Participants in the Solicitation

The Company and its consolidated subsidiaries and their directors, executive officers and other members of their management and employees, and Silver Lake Technology Management, L.L.C. and its managing partners and employees, may be deemed to be participants in the solicitation of proxies from the stockholders of the Company in favor of the proposed merger and the other transactions contemplated by the amended merger agreement, including the exchange of shares of Class V common stock of the Company for shares of Class C common stock of the Company or cash. Information concerning persons who may be considered participants in such solicitation under the rules of the SEC, including a description of their direct or indirect interests, by security holdings or otherwise, is set forth in the aforementioned proxy statement/prospectus and the supplement that have been filed with the SEC.

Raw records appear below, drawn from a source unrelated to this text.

[PBEsol] orthorhombic Hf₄Zr₂FeAs₂ (Amm2): heat of formation = -0.68 eV atom⁻¹
[r2SCAN] rhombohedral CuGaSi₂O₆ (R3), -1% biaxial strain in the (0001) plane: strain energy = 3.259 meV per atom, average in-plane normal stress (+ tensile, − compressive) = -5.513 GPa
Compound, Symmetry, System, Method, Remark, Result
CdHg2ZnS4, P1, -, Stillinger-Weber (force field), -, cell volume per atom 24 Å^3/atom
Zr6MoWN12, Cm, uniaxial strain ∥ [010]: +0.5%, r2SCAN meta-GGA, doubtful, directionally averaged hole effective mass (harmonic mean) 1.641 mₑ
PbLa2O4, Cmcm, -, HSE06 hybrid DFT, -, theoretical min. direct gap 4.054 eV
C10H9NO2, P21, at 2 GPa, HISS, -, theoretical energy band gap 4.1 eV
Simulation summary

Q: What does HSE06 give for the (100) face of KNaNbOF$_{5}$ (space group P4/nmm) (8.9-Å-thick slab)?
A: The calculated lowest direct band-gap energy E$_{dir}$ is 5.909 eV.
{"formula": "Zr3CN", "sg": "R3c", "xc": "LDA", "remark": "doubtful: it includes the strain energy of another functional's geometry", "heat of formation [eV atom⁻¹]": -1.23}
{"formula": "TaWSe4", "case": "two-dimensional crystal", "xc": "r2SCAN", "remark": "doubtful: it includes the strain energy of another functional's geometry", "heat of formation [eV atom⁻¹]": -0.74}
{"formula": "HfSi2CGe2", "sg": "P3m1", "xc": "PBEsol", "remark": "doubtful: the cells may differ in a second way, such as a distortion that only some of them made, so their differences needn't come from the stated change", "heat of formation [eV atom⁻¹]": 0.15}
{"formula": "HfPtSSe3", "sg": "P3m1", "xc": "PBE+D3(BJ)", "heat of formation [eV atom⁻¹]": -0.93}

We ran r²SCAN with HSE06 band edges on Al at the Si position in monoclinic Ba2ZnSi2O7 (C2/c) (remark: further charges may be stable) and found that its number of singly occupied orbitals in the 0 charge state is 1 and its number of singly occupied orbitals in the -1 charge state is 0.00.

We ran r²SCAN with HSE06 band edges on La at the Sr position in monoclinic Sr2Zr3O8 (C2/m) (remark: further charges may be stable) and found that its number of singly occupied orbitals in the +1 charge state is 0.00 and its number of singly occupied orbitals in the 0 charge state is 1.

When Sc on Hf's site in Ag2HfF6 (P-62m) is calculated with r²SCAN with HSE06 band edges (remark: further charges may be stable), the number of singly occupied orbitals in the 0 charge state is 1 and the number of singly occupied orbitals in the -1 charge state is 0.00.

We ran r²SCAN with HSE06 band edges on antisite Nb on the In sublattice in monoclinic InNbO4 (C2/m) and found that its number of singly occupied orbitals in the +2 charge state is 0.00, its number of singly occupied orbitals in the +1 charge state is 1, its number of singly occupied orbitals in the 0 charge state is 2 and its number of singly occupied orbitals in the -1 charge state is 3.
beta-Si3N4 | r2SCAN | self-trapped hole (STH) level above Ev: 0.86 eV | stabilisation energy of the self-trapped hole relative to the delocalised hole: 0.16 eV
DFT results

## tetragonal zircon VBiO₄ (100) surface (I4₁/amd), 3.7 Å film
LDA results
electron affinity: 4.4 eV

## KHgTlTe (F-43m), (110) surface, 5.7 Å film
TASK results
remark: doubtful: the cells may differ in a second way, such as a distortion that only some of them made, so their differences needn't come from the stated change
electron affinity: 1.2 eV

## cubic PdRb₂I₆ (111) surface, 12.8 Å film
PBEsol results
electron affinity: 5.3 eV

## ilmenite-type SnZnO₃ (112̄0) surface, 8.0 Å film
LDA results
electron affinity: 6.0 eV

## rhombohedral SrI₂ (R3̄m), 2D sheet, 2 layers
LDA results
electron affinity: 3.2 eV

## NiF3, (11-20) film, about 10 Å thick, with Cl for the outermost F
HSE03 results
remark: doubtful: this k-mesh is coarse for a metal
electron affinity: 6.7 eV

## CsLiPbSe2 (C2/m), (010) surface, 9.0 Å film
r2SCAN results
electron affinity: 1.4 eV

## orthorhombic Ag₂BaGeS₄ (001) surface (I222), 15.9 Å film
LDA results
electron affinity: 4.4 eV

Computed values

With RPBE, we obtain for the (100) surface of UZr3C4 (I4/mmm) an adsorption energy of intact NH3 (RPBE) of -0.54 eV.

Computed values

diamond cubic silicon [Fd-3m, cubic], substitutional O atom (O(Si)), charge -1, C2v symmetry, local vibrational mode: the 2nd highest of 2, mostly of atoms other than the defect's O
functional: RPBE at r2SCAN's lattice
harmonic frequency calculated in the 64-atom host supercell with one k-point: 521 1/cm

α-cristobalite SiO2(101) with 4.9 single silanols per nm², band of the torsion of OH bonded to Hf (one mode per cell) at the reacting site after the step Hf-O-H* + HfCl4 → Hf-O-HfCl3* + HCl (earlier: HfCl4 binds at O-H and loses Cl as HCl, then H2O replaces the grafted group's Cl with OH, releasing HCl (three times)), 1.6 nm² cell
functional: DFT-PBEsol
remark: such values missed their lab check in r2SCAN+rVV10; the product may have lower forms; less sure, as it couples to atoms that were held
harmonic frequency: 342 1/cm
Simulation summary

compound	symmetry	system	theory	result
cubic K4ICl3	Pm-3m, No. 221	-	AM05	electron effective mass m* 0.43 m₀
tetragonal Hf-Zr-Ag compound HfZr4Ag	P4/mmm, No. 123	(110) face, 6.6 Å thick film	HISS	electronic density of states near the Fermi level (within about 0.2 eV) 1.042 states/eV per atom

Computed values

Q: What does DFT-r2SCAN give for cubic Li3Bi (Fm-3m, No. 225)?
A: The hole effective mass mh* harmonically averaged over directions is 0.243 mₑ.

Task: estimate the DFT-PBE result for HgZnGaP2 (P2/m, No. 10).
Answer: DOS within ~0.2 eV of EF 0.351 states/eV per atom

Experimentally, Cs2Te (Pnma) has a band gap of 3.2 eV (p-type).
Q: What does GW (G₀W₀@LDA) give for Cs2Te (Fm-3m, No. 225)?
A: The calculated bandgap energy is 3.02 eV.

Task: estimate the AM05 result for CsPbI3 (Amm2, No. 38).
Answer: calculated Eg (direct) 1.374 eV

Computed values

Formula & Space group & Case & Method & Calculated VBM–CBM gap [eV] & experiment \\
\hline
GaSb-I & - & - & WC & 0.00 & band gap = 0.72 eV (sphalerite) \\
orthorhombic Al$_4$PSb$_2$As & Pmm2, no. 25 & under 8 GPa & DFT (LDA) & 0.49 & - \\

According to r²SCAN, a disordered solid solution of LaTiCrAl20 (Fd-3m, No. 227) has a mean nearest-neighbour Ti–Al distance of 2.70 Å and a mean nearest-neighbour Cr–Al distance of 2.67 Å.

perovskite-type RbNbO3 in Amm2, -3% biaxial strain in the (001) plane by GW (G₀W₀@PBE) -> calculated minimum direct band gap 4.414 eV
Nb2Zr3N5 in R-3m by r2SCAN+rVV10+SOC -> calculated bandgap energy 0.00 eV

First-principles data

monoclinic Bi2Ba3P4 (C2/c, monoclinic)
functional: DFT (PBEsol)
average electron effective mass: 0.56 m_0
Computed values

| Formula | Space group | Functional | Result |
|---|---|---|---|
| monoclinic Cs₂OsH₇ | C2/c, no. 15 | r²SCAN | net magnetic moment μ 0.00 μ_B/atom |
| rhombohedral Ta₂Al₄C₅ | R3̄m, no. 166 | r²SCAN | Drude plasma frequency 2.94 eV; √⟨v_F²⟩ 5.39 ×10⁵ m/s; ρλ 32.9 ×10⁻¹⁶ Ω m²; minimum plasma frequency 1.00 eV; largest principal plasma frequency 3.54 eV; ρλ along the most favorable axis 23.2 ×10⁻¹⁶ Ω m² |
| orthorhombic Ca₇Rh₂₀B₁₄ | Fmmm, no. 69 | r²SCAN | shear modulus 104 GPa; Young modulus 265 GPa; lateral contraction ratio ν 0.27; mass per unit volume 7.66 g/cc; hydrostatic bulk modulus 195 GPa; elastic anisotropy index Aᵁ 0.10 |
| monoclinic Ti₅S₈ | C2/m, no. 12 | r²SCAN | Pugh's ductility index (B/G) 1.40; P-wave velocity V_P 6.41 km/s; transverse elastic wave velocity v_t 3.88 km/s; mean sound velocity v_m 4.29 km/s; Debye characteristic temperature 486 K; minimal lattice thermal conductivity (k_min) 1.1 W/(m K) |
| rhombohedral ScZrPd₂Sn₂ | R3m, no. 160 | r²SCAN | heat of formation -0.86 eV/atom |
| rhombohedral Hf₂BiAs | R3m, no. 160 | r²SCAN | Drude plasma frequency 1.15 eV; √⟨v_F²⟩ 4.06 ×10⁵ m/s; ρλ 161 ×10⁻¹⁶ Ω m²; minimum plasma frequency 0.80 eV; largest principal plasma frequency 1.29 eV; ρλ along the most favorable axis 132 ×10⁻¹⁶ Ω m² |
| tetragonal Ni₄IrCu₄ | I4/mmm, no. 139 | r²SCAN | size of the spin moment per nickel atom with spin-orbit interaction included 0.49 μB; size of the spin moment per iridium atom with spin-orbit interaction included 0.48 μB; total spin magnetization with SOC 2.44 μB per formula unit |
| tetragonal ZrCrP | P4/nmm, no. 129 | r²SCAN | average Zr Bader charge 1.37 e; average Cr Bader charge 0.49 e; average P Bader charge -1.86 e |
| tetragonal Y₂Hf₂O₅Se₂ | I4/mmm, no. 139 | r²SCAN | principal component of the electric field gradient at the yttrium site 3.06 ×10²¹ V/m²; (V_xx − V_yy)/V_zz at the Y site 0.00; principal component of the electric field gradient at the hafnium site 13.1 ×10²¹ V/m²; (V_xx − V_yy)/V_zz at the Hf site 0.00; magnitude of C_Q(Hf) 1064 MHz; highest ν_NQR(Hf) 228 MHz |
| BaAg2BiAs | P4/nmm | r²SCAN+rVV10 | average Bader volume of Ba 27.3 Å3; average Bader volume of Ag 22.0 Å3; average Bader volume of Bi 31.6 Å3; average Bader volume of As 26.0 Å3 |
| SrCuAs | P-6m2 | r²SCAN | shear modulus 42.9 GPa; Young modulus 105 GPa; lateral contraction ratio ν 0.23; mass per unit volume 5.58 g/cc; hydrostatic bulk modulus 62.9 GPa; elastic anisotropy index Aᵁ 0.34 |
| NiRhAs6 | C2/m | r²SCAN | elastic constant C44 64.2 GPa; elastic constant C55 75.7 GPa; elastic constant C66 59.3 GPa; elastic constant C15 -8.1 GPa; elastic constant C25 1.2 GPa; elastic constant C35 6.6 GPa |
Computed values

Compound; Space group; Case; measured; Theory; Result
CuN2Na5; I4/mmm; external pressure of 2 GPa; -; r2SCAN; calculated band gap 0.00 eV
O2Sn; Fd-3m; -2.4% uniaxial strain parallel to [110]; unstrained O2Sn (P42/mnm): volume = 11.92 Å³/atom (diffraction); BLYP; volume 16.3 Å³/atom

Within GGA-PBEsol, Ag4BC in P4/mmm is found to have a heat of formation of 1.11 eV atom⁻¹. Within GGA-PBEsol, zirconium titanium carbide (ZrTiC2) in P-3m1, No. 164 is found to have a heat of formation of -0.78 eV atom⁻¹. LaAgW2O8 in I-4 was studied in GGA-PBEsol, where its heat of formation equals -2.28 eV atom⁻¹. GeSi5 in I-4m2, No. 119 was studied in HSE06 hybrid DFT (remark: doubtful: it includes the strain energy of another functional's geometry), where its heat of formation equals 0.01 eV atom⁻¹. LaNiGa in C2/m was studied in GGA-PBEsol, where its heat of formation equals -0.54 eV atom⁻¹. Within AM05, gold aluminum selenide (AuAlSe2) in R-3m, No. 166 is found to have a heat of formation of -0.45 eV atom⁻¹. KLi4CuO2Se in P4/mmm was studied in r2SCAN meta-GGA, where its heat of formation equals -1.35 eV atom⁻¹. the Au-In-Ag compound Au2In3Ag in P-4m2, No. 115 was studied in HSE06 hybrid DFT, where its heat of formation equals -0.18 eV atom⁻¹.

When an O atom (bonded to 1 In and 2 Ga at 1.85 to 2.18 Å) in InGaZnO4 (amorphous, low density, 5.24 g/cm³) (no defects, quench #4) is calculated with r2SCAN with semicore states (remark: such values missed their lab check; a learned potential made the glass), the electric quadrupole coupling constant C_Q of the O-17 nucleus is 6.18 MHz.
First-principles data

Mo3S4 (space group P-1) by DFT (r2SCAN) => density 6.08 g/cm3, E_coh per atom 4.85 eV per atom, Fermi-level density of states 0.30 per eV per atom [measured: Mo3S4 (R-3): density 5.2 g/cm³ (X-ray density from lattice parameters)]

Dell Technologies Inc. Disclosure Regarding Forward-Looking Statements

This communication contains “forward-looking statements” within the meaning of Section 27A of the Securities Act of 1933 and Section 21E of the Securities Exchange Act of 1934. The words “may,” “will,” “anticipate,” “estimate,” “expect,” “intend,” “plan,” “aim,” “seek,” and similar expressions as they relate to the Company or its management are intended to identify these forward-looking statements. All statements by the Company regarding its expected financial position, revenues, cash flows and other operating results, business strategy, legal proceedings, and similar matters are forward-looking statements. The expectations expressed or implied in these forward-looking statements may not turn out to be correct. The Company’s results could be materially different from its expectations because of various risks, including but not limited to: (i) the failure to consummate or delay in consummating the proposed transaction, including the failure to obtain the requisite stockholder approvals or the failure of VMware to pay the special dividend or any inability of the Company to pay the cash consideration to Class V holders; (ii) the risk as to the trading price of Class C common stock to be issued by the Company in the proposed transaction relative to the trading price of shares of Class V common stock and VMware, Inc. common stock; and (iii) the risks discussed in the “Risk Factors” section of the registration statement on Form S-4 (File No. 333-226618) that has been filed with the SEC and declared effective, the risks discussed in the “Update to Risk Factors” section of the supplement to the definitive proxy statement/prospectus that has been filed with the SEC, as well as the Company’s periodic and current reports filed with the SEC. Any forward-looking statement speaks only as of the date as of which such statement is made, and, except as required by law, the Company undertakes no obligation to update any forward-looking statement after the date as of which such statement was made, whether to reflect changes in circumstances or expectations, the occurrence of unanticipated events, or otherwise.